Location: Middle Tennessee
184,077 posts, read 75,032,845 times
Reputation: 128933
Quote:
Originally Posted by KathrynAragon View Post
Well, after seeing rabbits galore in our yard, I erected some netting over our raised bed - hope it keeps pests out - at least the furry mammal type.

I want to keep things very natural. So far I haven't had a problem with too many bugs, though something did gnaw some on my jalapeno plant leaves. What are your recommendations for bug control? Would food grade diatomaceous earth be effective enough for most things like snails, slugs, aphids, that sort of thing? Should I wait to see evidence of these pests, or should I be proactive? This is my first "real" vegetable garden and I have some little peppers and little tomatoes and I am feeling very protective of them!

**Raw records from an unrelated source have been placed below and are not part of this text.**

Machine-learning estimates for known or invented materials:

1. LiY₃GeS₇ in P6₃, #173: ML-r2SCAN+rVV10 mean κ_lat at 300 K with no phonon–isotope scattering (r2SCAN phonon BTE) 2.17 W m⁻¹ K⁻¹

Task: estimate the ML-r²SCAN+U result for K7SmFe6O34P8 in P-1.
Answer: modulus of rigidity 32.8 GPa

Surrogate-model predictions for materials that may not exist (not calculations).

[ML-r²SCAN+rVV10] rhombohedral Bi3Lu2K2 (R-3m): enthalpy of formation = -0.66 eV atom⁻¹
[ML-r²SCAN] hexagonal Mo2SrGe2C (P63/mmc): enthalpy of formation = -0.24 eV atom⁻¹
[ML-r²SCAN] cubic RuCrVSi (F-43m): electrical resistivity at 300 K = 31.3 micro-ohm cm
[ML-r²SCAN+rVV10 with HSE06 band edges] P4/nmm NdOBr(001) on Pnna GeAsSe(001) (remark: 4f levels left out): valence band offset of NdOBr with respect to GeAsSe = -1.55 eV
[ML-r²SCAN+rVV10] bilayer MgMoIrO6 (remark: this method failed a lab check): interlayer separation energy = 0.439 J m-2
[ML-r²SCAN] NaBaH2F (Pnma) (remark: without LO-TO splitting): highest Γ-point phonon frequency = 928 cm-1
[ML-r²SCAN] rhombohedral Ir3Ba5O12 (R-3) (remark: without LO-TO splitting): highest Γ-point phonon frequency = 703 cm-1
[ML-r²SCAN with hybrid band edges] film of amorphous In2Zn2O5 on WSe2 monolayer (remark: a learned potential made the glass; this method failed a lab check): electron tunneling barrier = -1.20 eV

# ML estimates for possibly hypothetical materials (not first-principles results)

With ML-r2SCAN, we obtain for orthorhombic CaAl2O4 (space group Pnma, orthorhombic) a vibrational free energy (200 K) of 78.0 meV/atom.
With ML-r²SCAN+rVV10, we obtain for Rb2TcI6 (space group Fm-3m) an electron density of states mass of 1.95 m_e.
Calculations on monoclinic Fr2EuF5 (space group C2/m, monoclinic) with ML-r²SCAN shifted to the HSE06 gap yield a predicted onset above band gap of 0.426 eV.
Calculations on trigonal Nd3Ga5HfO14 (space group P321, trigonal) with ML-r2SCAN yield a mean sound speed of 3.06 km/s.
ML-r2SCAN+rVV10 and r2SCAN gives CdAl4As4S (space group R3m, No. 160) a second-order elastic constant C44 of 31.8 GPa.

ML-r²SCAN gives Cd10Cu29Mo3Pd12 (space group C2/m, No. 12) a second-order elastic constant C44 of 55.3 GPa.

ML-r2SCAN+rVV10 predicts that Si2H2S3 (space group P-421c) has a second-order elastic constant C44 of 4.4 GPa.

ML-r²SCAN gives Co2RuGaC (space group P4/mmm, No. 123) a second-order elastic constant C44 of 92.5 GPa.

ML-r²SCAN gives Al2PbO4(OH)2 (space group C2/c) a second-order elastic constant C44 of 62.1 GPa.

ML-r²SCAN gives AgErS2 (space group R-3m, No. 166) a second-order elastic constant C44 of 0.8 GPa.

ML-r²SCAN gives Zr12Al12Ge2Ir (space group Pm-3m) a second-order elastic constant C44 of 88.0 GPa.

ML-r²SCAN predicts that Sr2AgRhO6 (space group P21/c) has a second-order elastic constant C44 of 42.9 GPa.

ML-r²SCAN predicts that strontium carbide (space group C2/c, No. 15) has a second-order elastic constant C44 of 14.2 GPa.

ML-r²SCAN gives Np4Tc3Ir4PdO24 (space group R3m, No. 160) a second-order elastic constant C44 of 74.5 GPa.

ML-r²SCAN gives FeAl2Ge (space group Cmc2_1, No. 36) a second-order elastic constant C44 of 60.2 GPa.

ML-r²SCAN predicts that Sc2PdRh (space group P4/mmm, No. 123) has a second-order elastic constant C44 of 49.2 GPa.

ML-r²SCAN predicts that Cd2SnS3 (space group Immm, No. 71) has a second-order elastic constant C44 of 30.5 GPa.

ML-r²SCAN predicts that Mg8Sc5N10I (space group Imma, No. 74) has a second-order elastic constant C44 of 84.1 GPa.

ML-r2SCAN+U+rVV10 gives ScAt2 (space group Pm, No. 6) a second-order elastic constant C44 of 9.0 GPa.

ML-r²SCAN gives Mg7Cd (space group P-6m2, No. 187) a second-order elastic constant C44 of 24.1 GPa.

ML-r²SCAN predicts that RhNiZn (space group P-62m) has a second-order elastic constant C44 of 86.3 GPa.

ML-r²SCAN predicts that Hf5Se4 (space group P-4m2, No. 115) has a second-order elastic constant C44 of 43.6 GPa.

ML-r²SCAN gives Pd5Ge (space group Cmmm) a second-order elastic constant C44 of 60.6 GPa.

ML-r²SCAN gives MgNiRuIn (space group F-43m, No. 216) a second-order elastic constant C44 of 96.8 GPa.

ML-r2SCAN+U gives CoMgMnF6 (space group P312, No. 149) a second-order elastic constant C44 of 48.6 GPa.

ML-r²SCAN predicts that RbHf5N6 (space group P1, No. 1) has a second-order elastic constant C44 of 112.5 GPa.

ML-r²SCAN predicts that Al2GaNiPd2Rh2 (space group P3m1, No. 156) has a second-order elastic constant C44 of 56.4 GPa.

ML-r²SCAN gives Sr2Ag6Cu (space group P-3m1, No. 164) a second-order elastic constant C44 of 18.2 GPa.

ML-r²SCAN gives Y4Ta3In5C2 (space group I4/m, No. 87) a second-order elastic constant C44 of 58.4 GPa.

ML-r2SCAN+U predicts that NiRe2O8 (space group P213) has a second-order elastic constant C44 of 23.0 GPa.

ML-r²SCAN predicts that YHf3Pt3Rh (space group P3_1, No. 144) has a second-order elastic constant C44 of 48.6 GPa.

ML-r²SCAN predicts that BaTi(PS4)2 (space group P-1, No. 2) has a second-order elastic constant C44 of 15.1 GPa.

ML-r²SCAN gives Sr5InSi2 (space group I4/mcm, No. 140) a second-order elastic constant C44 of 22.6 GPa.

ML-r²SCAN gives Sr3CaPb4O12 (space group Cc, No. 9) a second-order elastic constant C44 of 55.1 GPa.

ML-r²SCAN predicts that Sc8Au2Mg (space group C2/m, No. 12) has a second-order elastic constant C44 of 42.2 GPa.

ML-r²SCAN predicts that Sc4Al3Zn4Ni6Ge7 (space group P-42m, No. 111) has a second-order elastic constant C44 of 69.9 GPa.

Estimates, from a fitted model

# ML-estimated fundamental band gap [eV]
Sr6Zr4Eu3Au3O13 = 0.91
GaKCs2Cl6 = 5.37
YPrSbClO4 = 2.82
Li3NdSb2 = 0.53
VCu3Se0.4S3.6 = 1.34
TiMgTbNdO6 = 3.70
CsSrH3 = 4.52
gadolinium titanium niobate (GdTiNbO6) (Pnma) = 3.63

Estimates, from a fitted model

# ML-estimated thermal conductivity [W/(m K)]; ML-estimated ΔH_f [eV/atom]; ML-estimated incompressibility [GPa]
Mg0.61Tm0.001Mo1.389O4: 4.96, -2.24, 141
La0.3Nd0.7GaO3: 3.25, -3.06, 171
Ti3V6Pd3S13: 3.00, -1.16, 100
RbInO2: 4.19, -1.82, 97
In2Cu5Sn2Te6Se4: 1.87, -0.33, 48.0
Te0.71Se0.29: 1.37, -0.04, 19.3
CsNaTe: 0.72, -1.19, 15.5
La1.5Bi0.5O3: 1.59, -3.08, 100
VTa3Se10: 1.24, -0.72, 33.4
Ge(BrO3)4: 1.92, -0.21, 26.4
Ag2ZnGeSe4: 0.59, -0.39, 51
CsRe6Te8Br3 [No. 14]: 0.94, -0.39, 20.2
Dy9Nb3GeS23: 0.95, -1.81, 76
GdO3Rh: 4.78, -2.45, 191
TiSiS4: 2.33, -1.12, 31.0
Ba(RbO)2: 1.29, -1.87, 33.5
# Properties predicted by machine learning for possibly hypothetical materials

ML-DFT-r2SCAN run on Sc3B4 (space group R-3m) finished: vibrational Helmholtz free energy at 600 K = -5 meV atom⁻¹
ML-r2SCAN+rVV10 run on Ba5Zr3Ti2Zn5Bi10 (space group P21/c) finished: vibrational Helmholtz free energy at 600 K = -238 meV atom⁻¹
ML-r2SCAN+rVV10 run on Ga2SnSe4 (space group I4/m) finished: vibrational Helmholtz free energy at 600 K = -197 meV atom⁻¹
ML-DFT-r2SCAN run on Sr6ZrTiO10 (space group I4/mcm) finished: vibrational Helmholtz free energy at 600 K = -92 meV atom⁻¹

Estimates, from a fitted model

Columns: ML-estimated band gap [electronvolts]; ML-estimated mean atomic volume [Å³]; ML-estimated polycrystalline bulk modulus [GPa]
Ga<sub>2</sub>CuS<sub>4</sub>: 1.6 19.8 60
Y<sub>2</sub>TeO<sub>2</sub>: 2.2 19.0 90
Cu<sub>1.8</sub>S<sub>0.5</sub>Se<sub>0.5</sub>: 1.5 16.0 80
Fm-3m Rb<sub>0.4</sub>Li<sub>1.6</sub>O: 5.0 11.8 52
In<sub>1.32</sub>Ga<sub>0.68</sub>CdSe<sub>4</sub>: 2.0 27 36
Cd<sub>2</sub>Cs<sub>3</sub>Br<sub>7</sub>: 4.0 36 16
Sb<sub>0.3</sub>Bi<sub>0.7</sub>SeI: 1.4 32 23
AlAgGeTe<sub>4</sub>: 1.0 30 30
Pr<sub>0.15</sub>Cs<sub>2</sub>Dy<sub>0.85</sub>Te<sub>4</sub>Cu<sub>3</sub>: 1.3 30 29
BiP<sub>3</sub>Pb<sub>1.8</sub>Ba<sub>1.2</sub>O<sub>12</sub>: 3.7 14.5 61
FeV<sub>2</sub>TmO<sub>8</sub>: 2.0 12.9 110
ZnCu<sub>2</sub>Br<sub>6</sub>: 2.4 27 14
AgAl0.08Ga0.92S2: 2.7 21 67
I-42m Cu<sub>2</sub>AgSbS<sub>4</sub>: 1.0 21 66
GaSb0.06As0.94: 1.2 23 72
BePrCsSe<sub>3</sub>: 2.7 30 26
AlH<sub>15</sub>N<sub>5</sub>Cl<sub>2.82</sub>F<sub>0.18</sub>: 6.4 10.2 16
Fm-3m Li<sub>1.85</sub>La<sub>0.15</sub>PtH<sub>6</sub>: 3.5 8.9 36
CuAlAs<sub>2</sub>Se<sub>6</sub>: 1.3 24 29
MoP3K0.3Pb1.7O11: 2.5 13.8 53
CrO<sub>6</sub>Sr<sub>2</sub>V: 1.5 11.9 140
Mo<sub>0.87</sub>W<sub>0.13</sub>S<sub>2</sub>: 2.0 17.7 54
Nb<sub>2</sub>K<sub>3</sub>AsO<sub>11</sub>: 3.6 16.1 46
Lu<sub>0.7</sub>Pr<sub>0.3</sub>VO<sub>4</sub>: 3.5 13.6 130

Learned estimates of DFT results for real and hypothetical materials.

With ML-r²SCAN+rVV10, we obtain for the (010) facet of Al1 C2 F6 O6 Te2 in P-1 an estimated E_gap at the surface of 2.41 eV.
Calculations on Ir2 Si1 Ti2 in C2/c with ML-r2SCAN yield an estimated band gap with SOC of 0.00 eV.
With ML-r²SCAN+rVV10, we obtain for the (311) surface of Nd7O6Cl9 in P2/c an occupied surface-state energy relative to the VBM of 0.297 eV.
With ML-r2SCAN, we obtain for Ca1 Ho4 N4 in P2/m a θ_D of 402 K.
Calculations on Bi2 Ca1 O10 Y2 Zn1 in P-1 with ML-r²SCAN with spin–orbit coupling yield a spin splitting ΔE_VB of 0.00 meV.
With ML-r²SCAN+U, we obtain for Rb3Ni2PaO6 in C2/m an estimated band gap with SOC of 3.27 eV.
With ML-HSE06, we obtain for Ge3 Mg6 N20 Si7 Zn4 in P2_1 an average volume per atom of 11.0 Å^3/atom.
Calculations on InNiFeTaS4 in C2/m with ML-r²SCAN+rVV10 yield a mass density of 5.65 g/cc.
Calculations on Ca2 Ge2 Pb1 in P4/mbm with ML-r2SCAN yield a ħω_p,min of 3.57 eV.
With ML-r²SCAN+U and HSE06, we obtain for Sr2Ge(BO3)2 in C2/m a sum of IR intensities of 9813 km/mol.
Calculations on Ba5 Ca1 Te6 in C2/m (at 300 K) with ML-r²SCAN+rVV10 yield a heat-capacity-weighted relative anharmonic linewidth (% of phonon frequency) of 1.37.
With ML-r2SCAN, we obtain for Dy15SbO24 in R3 a constant-volume specific heat (Cv, 298 K) of 0.278 J g⁻¹ K⁻¹.
With ML-r2SCAN, we obtain for B1 Bi2 Rh8 in C2/m an interband ε_2 at 5 eV of 7.52.
With ML-r2SCAN, we obtain for Be3 Fe2 Hf3 Ni6 in P4/mmm a d(log moment)/d(log volume) of 1.67.
Calculations on Au4 C2 Mo1 Nb1 Sn1 Te8 in R3m with ML-r²SCAN+rVV10 yield a negative ratio of transverse to axial strain of 0.297.
Calculations on Ca3 Ni4 Sn2 in C2/m with ML-r2SCAN yield an absorption cross section per particle volume (C_abs/V) for a small sphere immersed in water, 700 to 1350 nm of 6.99 μm²/μm³.
Calculations on Hf2 In1 Pt1 in P2_1/m with ML-r2SCAN yield a C13 of 94 GPa.
Calculations on Ca3 Cr1 O3 in C2/m with ML-r²SCAN shifted to the HSE06 gap yield a birefringence value (Δn) at λ = 589 nm of 0.89.
With ML-r²SCAN+rVV10, we obtain for Fe2 Ge1 Sn3 Te6 Y14 in Cmme an interband ε_2 at 1.25 eV of 15.2.
Calculations on As2 Cu1 In3 Te2 in C2/c with ML-r²SCAN+rVV10 yield a CIELAB lightness L* of 65.9.
Calculations on Am3P2Se in Immm with ML-r2SCAN yield a mass density of 8.97 g/cc.
Calculations on graphite-type C(0001) with a V(110) overlayer with ML-r²SCAN+rVV10 (remark: this method failed a lab check) yield a min(W_sep, 2γ_metal) of 1.29 J/m².
With ML-r2SCAN, we obtain for YCu6Ge4 in I-42m a solar absorptance at zero transmittance of 35.1 %.
With ML-r²SCAN+U, we obtain for Cu2 Gd1 O5 Rb1 Y1 in P3m1 an energy separation to the next conduction band of the same spin of 0.24 eV.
# A fitted model's guesses for materials that may not exist (not first-principles results)

[ML-r2SCAN+rVV10] NaSrTe2 in C2/c, neutral Sr vacancy, Sr-rich: ΔEf = 6.02 eV
[ML-r2SCAN with HSE06 band edges] MnCu2GeSe2S2 in C2, interstitial hydrogen (H_i) (remark: further charges may be stable): (0/−) acceptor level above the valence band = 1.06 eV
[ML-r2SCAN with HSE06 band edges] BiTeF in P4/nmm, fluorine vacancy (V_F) (remark: further charges may be stable): (0/−) acceptor level above the valence band = 1.09 eV
[ML-HSE06, on the structure from r2SCAN] VS2F in P6_3/m: high-frequency dielectric constant (HSE06) = 6.61
[ML-r2SCAN] Cs6NbGaMo2O12 in I-42m: E_form = -2.18 eV atom⁻¹
[ML-r2SCAN with HSE06 band edges] MgO, magnesium-site aluminum (Al_Mg) (remark: further charges may be stable): (+/0) donor level above the valence band = 6.52 eV
[ML-r2SCAN] Zn3RaO4 in P2/c: εs = 15.1
[ML-r2SCAN+rVV10] a-(Al2O3)0.767(K2O)0.175(TiO2)0.058 (remark: a learned potential made the glass): Young's modulus of elasticity = 96 GPa
[ML-r2SCAN+rVV10] Sb in R-3m, isolated Co impurity: enthalpy of dissolution of the solute from its elemental form = 1.56 eV
[ML-r2SCAN+D3] amorphous As32Ga15Ge11Se32S10 (remark: a learned potential made the glass): estimated Eg excluding tail states = 1.58 eV
[ML-r2SCAN] Pt3Ni2O8 in C2/m, (112) face: γ_surf = 1.36 J/m2
[ML-r2SCAN+rVV10] F-43m CdTe(110) on F-43m TiNiSn(110) (remark: this method failed a lab check): interface separation energy = 1.86 J/m2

# A fitted model's guesses for materials that may not exist (not first-principles results)

Within ML-DFT-r2SCAN, Ag2Ca2WO6 (C2/m) (at 300 K) is found to have a lattice thermal diffusivity of 2.25 mm²/s.
La2I3Br3 (No. 13) was studied in ML-r2SCAN + SOC, where its valence-band spin-splitting energy equals 0.00 meV.
Cs2SrCdBr6 (P-3m1) was studied in ML-r2SCAN+U+rVV10 shifted to the HSE06 gap, where its limiting efficiency of a 0.5-micrometre-thick solar cell based on the direct absorption spectrum equals 0.0 %.
BaNiGe3 (No. 65) was studied in ML-DFT-r2SCAN, where its spectral reflectance R(λ) at 550 nm equals 47.5 %.
Within ML-DFT-HSE06, HfF6 (C2/c) is found to have an α_e of 7.0 Å³ per formula unit.
Within ML-DFT-r2SCAN, Au8InSi2 (No. 5) is found to have an interband contribution to ε_2 at 3 eV of 10.5.
MgCl2 (No. 72) was studied in ML-r2SCAN+rVV10 shifted to the HSE06 gap, where its real part of the refractive index for E ∥ c at 589 nm equals 1.65.
LaAuIn (P-62m) was studied in ML-DFT-r2SCAN, where its spectral reflectance R(λ) at 450 nm equals 52.1 %.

{"compound": "Zn0.125Cd0.5Mg0.375S0.4375Se0.5625/In0.1875Al0.8125As0.8125Sb0.1875 heterojunction on a (001) AlSb substrate", "method": "ML-HSE06+SOC", "remark": "this method failed a lab check", "hole barrier from the first layer into the second [eV]": -1.22}
{"compound": "AlAs/Zn0.625Mg0.375Se0.1875Te0.8125 on AlP(110)", "method": "ML-HSE06+SOC", "remark": "this method failed a lab check", "hole barrier from the first layer into the second [eV]": -0.46}
{"compound": "In0.5Al0.4375Ga0.0625P/InGaP (43.75% In) heterojunction on a (001) GaAs substrate", "method": "ML-HSE06+SOC", "remark": "this method failed a lab check", "hole barrier from the first layer into the second [eV]": -0.25}
{"compound": "InAsP (25% P)/Al0.25Ga0.75As0.375P0.625 heterojunction on a (001) InP substrate", "method": "ML-HSE06+SOC", "remark": "this method failed a lab check", "hole barrier from the first layer into the second [eV]": 0.11}
{"compound": "GeSn (6.25% Sn)/AlAsP (18.75% P) heterojunction on a (001) GaAs substrate", "method": "ML-HSE06+SOC", "remark": "this method failed a lab check", "hole barrier from the first layer into the second [eV]": 1.45}
{"compound": "AlGaAs (62.5% Al)/Al0.75Ga0.25As0.75Sb0.25 heterojunction on a (001) GaAs substrate", "method": "ML-HSE06+SOC", "remark": "this method failed a lab check", "hole barrier from the first layer into the second [eV]": -0.40}
{"compound": "InGaN (25% In)/InGaN (18.75% In) heterojunction on a (0001) AlN substrate", "method": "ML-HSE06+SOC", "remark": "this method failed a lab check", "hole barrier from the first layer into the second [eV]": 0.06}
{"compound": "In0.1875Ga0.8125As0.75P0.25/In0.5Al0.3125Ga0.1875P heterojunction on a (001) GaAs substrate", "method": "ML-HSE06+SOC", "remark": "this method failed a lab check", "hole barrier from the first layer into the second [eV]": 0.59}
{"compound": "In0.75Ga0.25As/In0.1875Al0.8125P on In0.625Ga0.375As(001)", "method": "ML-HSE06+SOC", "remark": "this method failed a lab check", "hole barrier from the first layer into the second [eV]": 0.54}
{"compound": "Si0.5625Ge0.4375/Ge on Si0.15625Ge0.84375(001)", "method": "ML-HSE06+SOC", "remark": "this method failed a lab check", "hole barrier from the first layer into the second [eV]": -0.39}
{"compound": "In0.1875Al0.6875Ga0.125As0.375P0.625/GaAs heterojunction on a (110) GaAs substrate", "method": "ML-HSE06+SOC", "remark": "this method failed a lab check", "hole barrier from the first layer into the second [eV]": -0.64}
{"compound": "ZnSe/AlGaAs (68.75% Al) heterojunction on a (110) Ge substrate", "method": "ML-HSE06+SOC", "remark": "this method failed a lab check", "hole barrier from the first layer into the second [eV]": -0.67}
{"compound": "MgS0.4375Te0.5625/In0.625Ga0.375As0.5Sb0.5 on InAs(001)", "method": "ML-HSE06+SOC", "remark": "this method failed a lab check", "hole barrier from the first layer into the second [eV]": -1.34}
{"compound": "GaAs/In0.5Al0.125Ga0.375As0.8125Sb0.1875 heterojunction on a (110) InP substrate", "method": "ML-HSE06+SOC", "remark": "this method failed a lab check", "hole barrier from the first layer into the second [eV]": -0.07}
{"compound": "Hg0.6875Mg0.3125Se/InAs0.9375Sb0.0625 on Al0.375Ga0.625Sb(110)", "method": "ML-HSE06+SOC", "remark": "this method failed a lab check", "hole barrier from the first layer into the second [eV]": -0.59}
{"compound": "In0.125Al0.1875Ga0.6875P/In0.1875Ga0.8125As0.9375P0.0625 on GaAs(001)", "method": "ML-HSE06+SOC", "remark": "this method failed a lab check", "hole barrier from the first layer into the second [eV]": -0.49}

{"formula": "Sr2Bi2HfTa2O12", "sg": "No. 7", "case": "Hf_Sr + Sr_Hf antisite pair, charge: 0", "xc": "ML-DFT (r2SCAN)", "formation energy of a pair of neighbouring anti-site defects [eV]": 2.02}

I was taught many decades ago not to spray at the site of a bug (pests). From a practical standpoint the ag teacher made his case that the cost of any treatment could cost more than the damage... Now if I had only one plant of several things I'd be extra cautious but never spray just in case. I look every morning and evening. As far as the diatomaceous earth I have no experience. I think that is for things like cutworms in small areas. There are synthetic organic insecticides that are the same as natural extracts from various plants. Some would say not natural unless extracted directly from the plants. My chemistry teaching says H2O or water is the same whether coming from hydrogen combining with oxygen in the atmosphere or if I have a tank of each and ignite a torch burning them like a flame raining water as ash. Pyrethrums are expensive and short lived but deadly for a few minutes. I fear used the wrong way at the wrong time will continue to cause much harm to bees we need. Next year I buy a bee hive not for the honey but just to be in control of my pollination with fruit trees and vegetables. I've discovered here no special license is required but a simple registration is required by the state of TN. I've seen one honey bee on our lot this year. Now that is sad. I've kept Japanese beetles at bay this year by decapitating them by hand. 5 sweet cherry trees targeted. Being retired I can check every hour and eliminate the evil critters. 25 or so other fruit trees unaffected. To have blindly sprayed all the trees would have been a big financial mistake. I wish bug control classes were available by every county extension office in the country.